Another barrier to creativity on the part of agencies is the lack of clarity in what the client wants.

A common frustrating process is where although clients don't know what they are asking for, they go to agencies with a specific request. Agencies may come up with fantastic ideas to fulfill this request only for the client to think more clearly about the problem they need to solve, changing the direction from the original brief.

This learning process on the part of the client creates considerable grief for the agency, which is then unable to implement the creative ideas they originally came up with.

5. There is a lack of available talent in Hong Kong and Asia 

The education system is seen by Low as the main culprit for the lack of available talent in Hong Kong and more generally, Asia.

This is because it focuses excessively on implanting information in students' minds even though they have access to a wealth of information on the cloud through smartphones and laptops.

"Education in Hong Kong is almost completely dysfunctional. Institutions are creating young adults who are almost completely incapable of adding value to most businesses in all but the most mundane ways," Low said.

You can't Google a new perspective: that's a reflective act. Instead, the focus needs to be on helping people learn how to think and use their minds."

Because high quality education steering people towards creativity and instilling in them a kind of maturity that allows them to accept risk as a necessary part of growth is missing, the same is lacking in the business world.

Part of the solution may be for businesses to take a stronger role in education, such as introducing older forms of education like apprenticeships, rather than assuming that a fresh graduate with a three- or four-year degree can automatically think creatively for your business.

6. Steering away from fundamental questions towards small changes that give immediate returns

One type of innovation is to innovate around what the company is already doing - making it faster, strong and better.  This happens on a smaller scale and does not touch upon existential questions because the business and the product remains the same albeit improved.

In contrast, driving large-scale innovation is about asking hard questions such as how things are done, what should be done next and what products should be offered.  It's about changing and designing the business.

This type of large-scale innovation is much harder to implement, which is why large companies tend to gravitate towards innovating around its existing offerings and organisational structure.

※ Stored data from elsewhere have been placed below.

According to MACE-MPA-0 (machine-learned potential), Sn<sub>4</sub>Pd<sub>4</sub>TiZr<sub>3</sub> [P-43m, no. 215] has an incompressibility of 112 GPa.
At the PBE level, the (110) surface of Al2CoCu [P4/mmm] (8.0 Å film) shows a work function φ of 4.70 eV.
According to PBEsol, the (11-20) surface of MgScGaO4 [R3m] (4.9 Å film) has an average nearest-neighbor distance of 1.930 Å, a distance between the top and bottom atomic planes of the slab of 3.522 Å and a shortest nearest-neighbor distance of 1.856 Å.
At the HSE06@PBE level, the (110) tin diselenide surface [I-42d, no. 122] (film thickness 8.2 Å) shows a computed energy band gap of 2.01 eV. When bulk SnSe2 (1T layered hexagonal (trigonal), P-3m1) is measured, the band gap is 1.0 eV (optical absorption).
At the PET-OMat-S (machine-learned potential) level, cubic Laves phase lanthanum dialuminide shows a volume per atom of 22.6 Å3/atom.
At the PBEsol level, the (11-20) Al<sub>2</sub>NP surface [R3m, no. 160] (film thickness 7.0 Å) shows a computed minimum direct band gap of 1.314 eV.
At the r2SCAN level, the (11-20) Ga<sub>2</sub>CS surface [R3m, no. 160] (film thickness 10.5 Å) shows a computed energy band gap of 1.31 eV.
At the PBEsol level, the (100) iron(II) tantalate surface [P4<sub>2</sub>/mnm, no. 136] (film thickness 4.8 Å) shows a largest local spin magnetic moment μ<sub>spin</sub> of 3.470 μ_B.
At the PBE level, LaLi<sub>3</sub>PSb [P3m1, no. 156] shows a cell parameter a of 4.441 Å and a unit cell dimension c of 7.187 Å.
According to PBE, substitutional Hg on the Al site (Hg<sub>Al</sub>) in chalcopyrite silver aluminum selenide (1 out of 8) has a cell parameter a of 6.017 Å, a unit cell dimension c of 11.36 Å, an avg. dopant–NN distance (4 neighbors) of 2.673 Å and a change in average atomic volume of 1.756 %.
According to PBE, the (10-10) SnGe surface [P-3m1, no. 164] (3.8 Å slab, dangling bonds saturated with H) has an EA of 4.21 eV.
At the AM05 level, MoVN<sub>2</sub> [P-3m1, no. 164] shows a D(E) averaged from about 0.4 eV below to about 0.4 eV above E<sub>F</sub> of 0.470 states/eV per atom.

DD-RSH-CAM run on trigonal Cs2CaO2 (P-3m1, #164) finished: calculated band gap = 3.1 eV
r²SCAN run on hexagonal-diamond Ge (P63/mmc, #194), relaxed from the hexagonal diamond structure (remark: doubtful: the gap is so narrow that the bands may be crossed or inverted) finished: calculated band gap = 0.1 eV
HSE06 run on orthorhombic Be2PN3 (Cmc21, #36), +1.5% [001] uniaxial strain, lateral dimensions fixed finished: calculated band gap = 6.3 eV
r²SCAN run on tetragonal Ba3Hf2O7 (I4/mmm, #139), under biaxial strain of -1.5% in the (100) plane finished: calculated band gap = 4.1 eV
MS-PBEl run on LaSc2N (R-3m), on the lattice of YSc2N finished: calculated band gap = 0.0 eV
HSE06+D3(BJ) run on rhombohedral GeSn2S3Se3 (R3, #146) finished: calculated band gap = 1.3 eV
BLYP run on rhombohedral SrAg2Ga (R-3m, #166), +1.6% [1-100] uniaxial strain, lateral dimensions fixed finished: calculated band gap = 0.0 eV
optB86b-vdW run on monoclinic PbGe2F6 (C2/m, #12) finished: calculated band gap = 3.2 eV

7.Creative marketing hasn't caught onto the new shift towards personalisation

Since the industrial revolution created mass manufactured and standardised products, marketing these products was about getting as many people as possible to buy it.

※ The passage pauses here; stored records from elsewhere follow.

Simulation summary

We ran r2SCAN+U+rVV10 on Fe3SbO6 [P-3] and found that its density ρ is 4.53 g/cm³ and its energy above the lowest-energy combination of other phases is 225 meV per atom.
When Ga3NiV4 [P-4m2] (double counting: fixed, bands: pbesol, kelvin: 600) is calculated with PBEsol+DMFT at 600 K with a fixed double counting, paramagnetic, the band gap of the paramagnetic state from DMFT is 0.0 eV, the DFT+DMFT mass enhancement factor is 1.44, the Sommerfeld coefficient γ per formula unit from DMFT is 35.9 mJ/(mol K²), the largest long-lived local moment of the paramagnet along a single axis from dynamical mean-field theory is 0.39 Bohr magnetons and the largest single-axis instantaneous local moment from dynamical mean-field theory is 1.93 Bohr magnetons.
When Sn2GaCoSb3 [R-3m] is calculated with r2SCAN+rVV10, the formation energy per atom is 0.07 eV per atom.
We ran GGA-PBEsol on AlTc2 [I4/mmm] (compare: elements) and found that its volume V from the PBE functional revised for solids (PBEsol) is 13.77 Å³ per atom and its formation energy calculated with the PBEsol functional is -0.399 eV per atom.
When GaFe [P6_3/mmc] is calculated with the learned potential PET-OMATPES, at its own relaxed structure and not DFT's, the volume V after geometry optimisation with a machine-learned force field is 14.88 Å³ per atom, the E_f (MLIP energies, MLIP-relaxed geometries) is -0.038 eV per atom and the MLIP energy above competing phases (MLIP-relaxed structures) is 82 meV per atom. Experimentally, GaFe (R-3m) has a volume of 13.33 Å³/atom (diffraction).
We ran r²SCAN on the (11-20) surface of NaSiBO4 [P63] and found that its surface energy is 1.13 J m-2.
When TcMn2O6 [P-31m] is calculated with r²SCAN, the magnetization M is 0.00 Bohr magnetons per atom.
When BiLiS2 [P-3m1] is calculated with mBJ, the calculated TB-mBJ direct–fundamental bandgap difference ΔEg is 0.02 eV.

Simulation summary

When orthorhombic Zn₂SnO₄ (Pbam, no. 55) ((001) biaxial strain, ε = -0.5%) is calculated with HSE06@PBE, the theoretical band gap is 3.0 eV.

We ran MACE-MPA-0 (machine-learned potential) on hexagonal YGa₂ (P6/mmm, no. 191) (uniaxial strain ε = +1.5% along [0001]) and found that its lowest optical phonon at the zone centre (negative if imaginary) is 34.18 cm⁻¹.

We ran r2SCAN+D3(BJ) on hexagonal TaMoS₂Te₂ (P6̄m2, no. 187) and found that its formation energy is -0.8 eV per atom.

We ran SevenNet-0 (machine-learned potential) on Si5C3Ge2 (I-4m2) (+3% biaxial strain in the (001) plane, other dimensions held) (remark: doubtful: it relaxed to a cell whose proportions differ from the given one's by over 8%) and found that its energy relative to the unstrained cell is 19.68 meV/atom and its mean in-plane stress, positive in tension is 7.092 GPa.

When monoclinic ordered Hf₀.₂₅Ti₀.₇₅N (C2/m, no. 12) ((001) biaxial strain, ε = +4.5%) is calculated with revTPSS, the density of states within about 0.2 eV of the Fermi level is 0.466 states/eV per atom.

We ran DFT-r2SCAN on tetragonal ordered Li₃OCl₀.₅Br₀.₅ (P4/mmm, no. 123) (remark: doubtful) and found that its hole mass (harmonic mean over directions) is 1.184 m_e.

We ran PBE+U on tetragonal Fe₇CoCr₄O₁₆ (P4̄m2, no. 115) and found that its volume is 11 Å³ per atom.

When GeSiO4 (I-4) (+0.75% biaxial strain in the (001) plane) is calculated with PET-MAD-S 1.6 (machine-learned potential), the energy relative to the unstrained cell is 0.189 meV/atom and the mean in-plane stress, positive in tension is 0.268 GPa.

We ran PW91 on hexagonal HfWN₂ (P6̄m2, no. 187) ((0001) biaxial strain, ε = +1.2%) and found that its density of states within about 0.2 eV of the Fermi level is 0.352 states/eV per atom and its mean Fermi velocity is 2.729 10⁵ m/s.

We ran DFT-PBE on trigonal ordered W₀.₂₅Mo₀.₇₅N (P3̄m1, no. 164) ((0001) biaxial strain, ε = -1%) and found that its lattice constant a is 2.829 Å, its lattice constant c is 11.53 Å, its density is 10.97 g/cm³, its mean distance to the nearest neighbour is 2.161 Å, its shortest distance from N to its first shell of neighbours is 2.140 Å and its longest distance from N to its first shell of neighbours is 2.208 Å.

When LiGaAsCl (I212121) (+2% biaxial strain in the (010) plane) is calculated with DFT-PBE, the strain normal to the (010) plane is -1.641 %.

When orthorhombic HfO₂ (Pca2₁, no. 29) ((001) biaxial strain, ε = -3.6%) is calculated with DFT-PBE, the longest distance from Hf to its first shell of neighbours is 2.201 Å and the strain normal to the (001) plane is 2.377 %.

We ran HSE06@PBE on monoclinic ordered Ge₀.₄Si₀.₆ (C2/m, no. 12) and found that its theoretical band gap is 1.0 eV.

When InScMn2O6 (P-3m1) is calculated with DFT (LDA), the density of states within about 0.2 eV of the Fermi level is 0.149 states/eV per atom, the spin polarisation near the Fermi level is -2.43 % and the largest spin moment on one atom is 3.688 μB.

When tetragonal ordered Li₃SCl₀.₅I₀.₅ (P4/mmm, no. 123) is calculated with DFT-r2SCAN, the hole mass (harmonic mean over directions) is 0.953 m_e.

When tetragonal LaLuAl₂O₆ (I4̄2m, no. 121) ((001) biaxial strain, ε = +1%) is calculated with PBE+D4, the theoretical band gap is 3.9 eV.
Simulation summary

We ran PET-MAD, harmonic, on a structure that the potential relaxed and DFT didn't on trigonal Cu2Ge2Te3 (space group P3_1, #144) and found that its MLIP-predicted lowest ω_opt(Γ) (< 0 if imaginary) is 38 1/cm, its highest Γ-point phonon frequency without LO-TO splitting (machine-learning potential) is 247 1/cm, its MLIP-predicted frequency of the softest cell-doubling mode (negative for an unstable mode) is 25 1/cm, its largest imaginary phonon frequency from a machine-learning potential (given as negative, 0 if none) is 0 1/cm, its upper limit of the phonon spectrum predicted by an ML potential is 247 1/cm and its mean phonon frequency ⟨ω⟩ (MLIP) is 133 1/cm.

When orthorhombic ScZr3N5 (space group Cmcm, #63) is calculated with PET-MAD, harmonic, on a structure that the potential relaxed and DFT didn't, the MLIP-predicted lowest ω_opt(Γ) (< 0 if imaginary) is 57 1/cm, the highest Γ-point phonon frequency without LO-TO splitting (machine-learning potential) is 666 1/cm, the MLIP-predicted frequency of the softest cell-doubling mode (negative for an unstable mode) is 37 1/cm, the largest imaginary phonon frequency from a machine-learning potential (given as negative, 0 if none) is 0 1/cm, the upper limit of the phonon spectrum predicted by an ML potential is 696 1/cm and the mean phonon frequency ⟨ω⟩ (MLIP) is 365 1/cm.

We ran PET-MAD, harmonic, on a structure that the potential relaxed and DFT didn't on Pt2O2(SeO3) (space group Cmcm) and found that its MLIP-predicted lowest ω_opt(Γ) (< 0 if imaginary) is 73 1/cm, its highest Γ-point phonon frequency without LO-TO splitting (machine-learning potential) is 791 1/cm, its MLIP-predicted frequency of the softest cell-doubling mode (negative for an unstable mode) is 24 1/cm, its largest imaginary phonon frequency from a machine-learning potential (given as negative, 0 if none) is 0 1/cm, its upper limit of the phonon spectrum predicted by an ML potential is 795 1/cm and its mean phonon frequency ⟨ω⟩ (MLIP) is 371 1/cm.

We ran PET-OMat, harmonic, on a structure that the potential relaxed and DFT didn't on CoZnPF (space group Cmc21) and found that its MLIP-predicted lowest ω_opt(Γ) (< 0 if imaginary) is -43 1/cm, its highest Γ-point phonon frequency without LO-TO splitting (machine-learning potential) is 473 1/cm, its MLIP-predicted frequency of the softest cell-doubling mode (negative for an unstable mode) is -51 1/cm, its largest imaginary phonon frequency from a machine-learning potential (given as negative, 0 if none) is -51 1/cm and its upper limit of the phonon spectrum predicted by an ML potential is 486 1/cm.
DFT results

| compound | space group | system | theory | remark | result | experiment |
|---|---|---|---|---|---|---|
| Pb₄CdTe₅ | I4/mmm | - | optB88-vdW | doubtful: the gap is so narrow that the bands may be inverted | electron band mass 0.15 m₀ | - |
| Sn₂GeSe₃ | Cm | - | r²SCAN | - | computed energy band gap 0.29 eV | - |
| ordered SnS₀.₆Te₀.₄ | C2/m | - | AK13 | doubtful | hole effective mass (harmonic mean over directions) 0.105 m₀ | - |
| WRh2Al | P4/mmm | - | GGA-PBEsol | - | electronic density of states near the Fermi level (within about 0.2 eV) 0.304 states/eV per atom; Fermi velocity averaged over the Fermi surface 6.095 10⁵ m/s; isotropic shear modulus μ (Hill approximation) 148.8 GPa; Young's modulus (Voigt–Reuss–Hill average) 375.4 GPa; elastic stiffness c11 505.9 GPa; elastic stiffness c12 109.8 GPa | - |
| SiSTe | R3̄m | (0001) plane strained biaxially by +1.5% | r²SCAN+D3(BJ) | without LO-TO splitting | top zone-centre optical mode 425 1/cm | - |
| C | Fd-3m | - | AM05+SOC | - | mean atomic volume 5.6 A^3/atom | volume 5.67 Å³/atom (diffraction) |
| Ga₂O₃ | Ia3̄ | pressurized to 4.5 GPa | PET-OMat-S (machine-learned potential) | - | mean atomic volume 10.2 A^3/atom | Ga2O3 (C2/m) at ambient pressure: volume 10.44 Å³/atom (273 K, diffraction) |
| Sr2InRh3O8 | R3m | - | GGA-PBEsol | doubtful | hole effective mass (harmonic mean over directions) 2.840 m₀ | - |
| Ca4SeTe3 | Cmmm | - | LDA | doubtful | electron band mass 0.35 m₀ | - |
| ZrNbCSn | P3̄m1 | - | r²SCAN+D3(BJ)-ATM | - | heat of formation -0.73 eV/atom | - |
| PbMg₂GePAs₃ | P1 | - | TASK | - | hole effective mass (harmonic mean over directions) 0.303 m₀ | - |
| W₂Ca₃N₆ | I4/mmm | - | r²SCAN | - | incompressibility 152 GPa | - |
| TiGaAs | P4/nmm | - | PBEsol+DMFT | - | max. long-lived d moment (PM state) 0.178 Bohr magnetons; highest instantaneous on-site magnetic moment of the d electrons 1.621 Bohr magnetons; ratio of the quasiparticle effective mass to the band mass 1.157 | - |
| SnSb₄Se₇ | P3̄m1 | - | rVV10 | without LO-TO splitting | top zone-centre optical mode 190 1/cm | - |
| VCu₃S₃Se | R3m | -0.75% uniaxial deformation along [112̄0] | HSE | - | computed minimum vertical band gap 2.304 eV; strain energy 0.191 meV atom⁻¹; uniaxial tensile stress (negative in compression) -0.382 GPa | - |
| YRbTe₂ | P3̄m1 | - | SG4 | - | hole effective mass (harmonic mean over directions) 0.311 m₀; isotropic shear modulus μ (Hill approximation) 16.24 GPa; Young's modulus (Voigt–Reuss–Hill average) 41.04 GPa; elastic stiffness c11 49.17 GPa; elastic stiffness c12 19.22 GPa | - |
| SnTlAgCl₃F₃ | P1 | - | SevenNet-l3i5 (machine-learned potential) | - | mean atomic volume 26.1 A^3/atom | - |
| GaHg₂LiTe₄ | I4̄2m | - | r²SCAN | - | electron band mass 0.09 m₀ | - |
| Al₃Rh₂Re | P4/mmm | - | GGA-PBEsol | - | electronic density of states near the Fermi level (within about 0.4 eV) 0.533 states/eV per atom; highest Γ-point phonon frequency of the simulation cell 402.4 1/cm | - |
| ordered Sn₀.₂Ge₀.₈ | R3m | pressurized to 1.5 GPa | r²SCAN | - | ΔV/V_0 -2.265 % | - |
| Cu3Au-type SnNi₃ | - | (001) plane strained biaxially by +3% | GGA-PBEsol | - | lowest Γ-point phonon frequency excluding acoustic modes (imaginary reported as negative) 123.6 1/cm | - |
| ScCdAgSe₃ | Cm | - | PET-OMat-S (machine-learned potential) | - | lowest Γ-point phonon frequency excluding acoustic modes (imaginary reported as negative) 28.59 1/cm | - |
| Mo2WRu3Ni6 | C2/m | -3.6% biaxial strain in the (001) plane | HSE | - | computed energy band gap 0.00 eV | - |
| NaB2NbO6 | R-3 | - | MACE-MPA-0 (machine-learned potential) | - | isotropic shear modulus μ (Hill approximation) 32.57 GPa; Young's modulus (Voigt–Reuss–Hill average) 80.93 GPa; elastic stiffness c11 176.0 GPa; elastic stiffness c12 18.47 GPa; elastic stiffness c13 18.79 GPa; elastic stiffness c33 61.41 GPa | - |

Today, the trend is shifting back towards personalisation because technology makes it possible to tailor things to the individual.

This applies to commodities across sectors, from 3D printed custom jewellery to services such as Airbnb.

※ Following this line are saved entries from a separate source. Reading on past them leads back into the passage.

First-principles data

crystal & space group & functional & average atomic basin volume of palladium from Bader analysis [Å3] & average atomic basin volume of silicon from Bader analysis [Å3] & average atomic basin volume of sulfur from Bader analysis [Å3] \\
\hline
PdSiS & Pca21 & r²SCAN & 18.1 & 11.5 & 19.8 \\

Calculated properties

PBEsol gives cubic perovskite lanthanum cobaltate (at 5 GPa) (remark: doubtful) a total magnetic moment per atom of 0.3 Bohr magnetons per atom. When LaCoO3 (perovskite, pseudocubic) is measured, the saturation moment per atom is 0.7 μB (10 K, per Co, at 25 kOe in plane; epitaxial film, tensile-strained on SrTiO3/Si(100), SQUID magnetometry).

PBEsol predicts that ZnMgPI in P3m1, #156 has a compression modulus of 31 GPa.

PBE gives ordered Si₀.₅Ge₀.₅ in P2₁/m, #11 (+1.2% biaxial strain in the (001) plane) a maximum first-shell bond length around silicon of 2.453 Å and a strain perpendicular to the (001) plane of -0.500 %.

PBEsol predicts that CuPt-type GaAs₀.₅Sb₀.₅ has an average volume per atom of 26 A^3/atom.

PET-OMat-S (machine-learned potential) gives K2TaNbO6 in Fm-3m an average volume per atom of 13 A^3/atom.

r2SCAN predicts that Nb₈CN₇ in C2/m, #12 (-1% uniaxial strain along [100]) has an average volume per atom of 11 A^3/atom.

RPBE predicts that ordered NiGe₀.₅Si₀.₅ in Pmc2₁, #26 (-1.5% biaxial strain in the (100) plane) has a density of states N(E) averaged over approximately E_F ± 0.2 eV of 0.283 states/eV per atom.

PBEsol predicts that LuTlTe₂ in R3̄m, #166 (on the lattice of TlSbTe2) (remark: without LO-TO splitting) has a highest optical phonon frequency at Γ of 130 cm^-1.

MACE-MPA-0 (machine-learned potential) gives VNb₄Si in P4/mcc, #124 a softest optical mode frequency at q = 0 (negative if unstable) of 20.85 cm^-1.

r2SCAN predicts that InCu in Pm3̄m, #221 has a volumetric mass density of 8.697 g/cm3, a mean NN distance of 2.807 Å, a unit cell dimension a of 3.241 Å and a minimum nearest-neighbour distance for Cu of 2.807 Å.

PET-OMat-S (machine-learned potential) predicts that ordered Mg₀.₇₅Zn₀.₂₅O in Pmm2, #25 (-1.5% biaxial strain in the (010) plane) has an average volume per atom of 11 A^3/atom.

LAK gives Al₃VN in Pm3̄m, #221 a density of states N(E) averaged over approximately E_F ± 0.2 eV of 0.694 states/eV per atom, a spin polarisation near the Fermi level of -97.81 % and a highest spin moment of any atom of 1.137 Bohr magnetons.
According to LDA, Al2NP (Pmc21, orthorhombic) (remark: doubtful: it includes the strain energy of another functional's geometry) has an enthalpy of formation of -0.98 eV/atom.
At the HSE level, P at the O position (P_O) (4-fold site) in perovskite ZnGeO3 (Pnma, orthorhombic) (1 in 24) shows an energy of substitution of 6.72 eV.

DFT results

compound  symmetry  case  method  remark  result
BaTeS$_3$  Pnma, No. 62  -  r2SCAN+rVV10  -  atomic volume 28.2 A^3/atom
Ba$_2$V$_2$O$_7$ (barium pyrovanadate)  P$\bar{1}$, No. 2  As substituting for O  r2SCAN, against HSE06's band edges  -  defect emission peak energy 2.86 eV; classical capture barrier height in the configuration coordinate diagram 2.59 eV
stannite Ag$_2$CdGeSe$_4$  I$\bar{4}$2m, No. 121  -  r2SCAN+rVV10  -  density ρ 5.72 g/cc; ΔE vs. competing phases 21 meV/atom; energy of cohesion 3.15 eV atom⁻¹
BaPtSb  P$\bar{6}$m2, No. 187  -  r2SCAN+rVV10  -  ΔH$_f$ -1.07 eV atom⁻¹
Hg$_2$ZnSe$_3$  Cc, No. 9  Ga interstitial  r2SCAN+rVV10  with the framework broken  E$_{bind}$ (single Ga interstitial) -1.23 eV
Sr$_3$Cu$_2$Ge$_3$  Cmcm, No. 63  -  DFT-r2SCAN  -  atomic volume 24.6 A^3/atom
Bi$_2$TeS$_5$  Pbam, No. 55  -  DFT-HSE06  -  computed band gap 0.28 eV
Sc3Al5O12  Ia-3d  -  DFT (LDA)  -  bulk modulus B$_0$ 202 GPa
Sr$_{16}$YCo$_7$Nb$_8$O$_{48}$  Fm$\bar{3}$m, No. 225  (111) facet, no spin  r2SCAN+U  -  surface energy 1.70 J/m²
CdI2-type zirconium ditelluride  -  -  r2SCAN+D4  -  atomic volume 31.5 A^3/atom
InSeS  P2$_1$/c, No. 14  -  rev-vdW-DF2  -  net magnetic moment μ 0.00 μB per atom
Cu7Au3  C2/m  (310) surface  DFT-r2SCAN  -  surface energy 1.40 J/m²
SrSb$_2$P  C2/m, No. 12  -  r2SCAN+rVV10  -  bulk modulus B$_0$ 38 GPa
CeRuSn  C2/m, No. 12  -  r2SCAN+rVV10  -  atomic volume 22.5 A^3/atom
In2TeSe4  I4/m  (110) surface  r2SCAN+rVV10  about 0.6 eV more on a face of like energy  EA (semi-local DFT) 4.06 eV; depth of the valence band maximum below the vacuum level in semilocal DFT 5.68 eV
Pt$_2$HfSi  Cmcm, No. 63  -  DFT-PBEsol  -  modulus of elasticity in shear 89 GPa; modulus of elasticity 236 GPa
Sr$_7$MgRu$_8$F$_{48}$  P1, No. 1  -  r2SCAN, from the elastic constants  -  longitudinal sound velocity v$_l$ (polycrystalline average) 3.54 km s⁻¹; v$_t$ (polycrystal) 2.01 km s⁻¹; Debye temperature (T$_D$) derived from the elastic tensor 276 K
Sb(BF$_4$)F$_4$  Cmcm, No. 63  -  r2SCAN+rVV10  -  net magnetic moment μ 0.00 μB per atom
BaGa$_2$SiS$_6$  P1, No. 1  -  DFT-r2SCAN  -  formation energy of the most stable exchange antisite pair 0.29 eV
3R-MoSe2  R3m  Hf on Mo's site  r2SCAN+rVV10, against HSE06's band edges  -  deepest defect energy level (above the VBM or below the CBM, whichever is closer) 0.68 eV
Sr2TmTaO6  P21/c  (11-3) surface  DFT-r2SCAN  -  surface energy 1.34 J/m²
In$_{11}$Sn$_4$  P4$_2$/mnm, No. 136  -  DFT-r2SCAN  -  ΔH$_f$ 0.09 eV atom⁻¹
NiAs$_2$O$_6$  P$\bar{3}$1m, No. 162  -  DFT-r2SCAN  -  atomic volume 9.7 A^3/atom
Ti$_3$ZnO  Pm$\bar{3}$m, No. 221  -  DFT-r2SCAN  -  maximum magnetic moment on an individual atom 0.38 Bohr magnetons; volume magnetization μ$_{0M}$ 0.00 T; modulus of the electron spin polarization P(E$_F$) 0.00 %; min(E$_{non}$-FM) − E$_{FM}$ -9 meV per magnetic atom
columbite calcium metaniobate  -  -  DFT-r2SCAN  -  electron self-trapping energy 0.59 eV; electron polaron level depth (E$_{CBM}$ − ε$_{pol}$) 1.47 eV; electron self-trapping energy at a metal or metalloid site 0.59 eV
Be$_2$Sn$_2$As$_3$P  C2, No. 5  -  DFT-HSE06  -  computed band gap 1.35 eV
HgBeTe2  I-42d  -  derived from a search for surface states (r2SCAN)  may differ on a face or cut of like energy  surface band gap as a percentage of the bulk gap at the semi-local level 100 %
AgBiCl$_4$  P2/c, No. 13  -  DFT-r2SCAN  -  modulus of elasticity in shear 8 GPa; modulus of elasticity 21 GPa
BiScS$_3$  P2$_1$/m, No. 11  -  r2SCAN+rVV10  -  bulk modulus B$_0$ 38 GPa
TlTeF$_5$  Pnma, No. 62  (100) facet  r2SCAN+rVV10  -  surface energy 0.19 J/m²
niobium gallium carbide MAX phase  P6$_3$/mmc, No. 194  -  r2SCAN+rVV10  -  modulus of elasticity in shear 115 GPa; modulus of elasticity 287 GPa
Pr12Ni6Bi  Im-3  -  r2SCAN+rVV10  -  density ρ 7.24 g/cc; ΔE vs. competing phases 3 meV/atom; Fermi-level density of states 1.06 per eV per atom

8. Big companies aren't focusing on having a good product in the first place

"What design does now, is marketing done really well.  Marketers do everything to get attention and to make people want things," Low said.

"Design is about making things people want - working on the assumption that people are already paying attention to the product because it fulfills a dire need."

Also, because the consumer is constantly bombarded with marketing messages, it's difficult to capture their attention and sell products in this kind of environment.

"If you want someone to look at everything, they are simply going to tune out your message," Low said.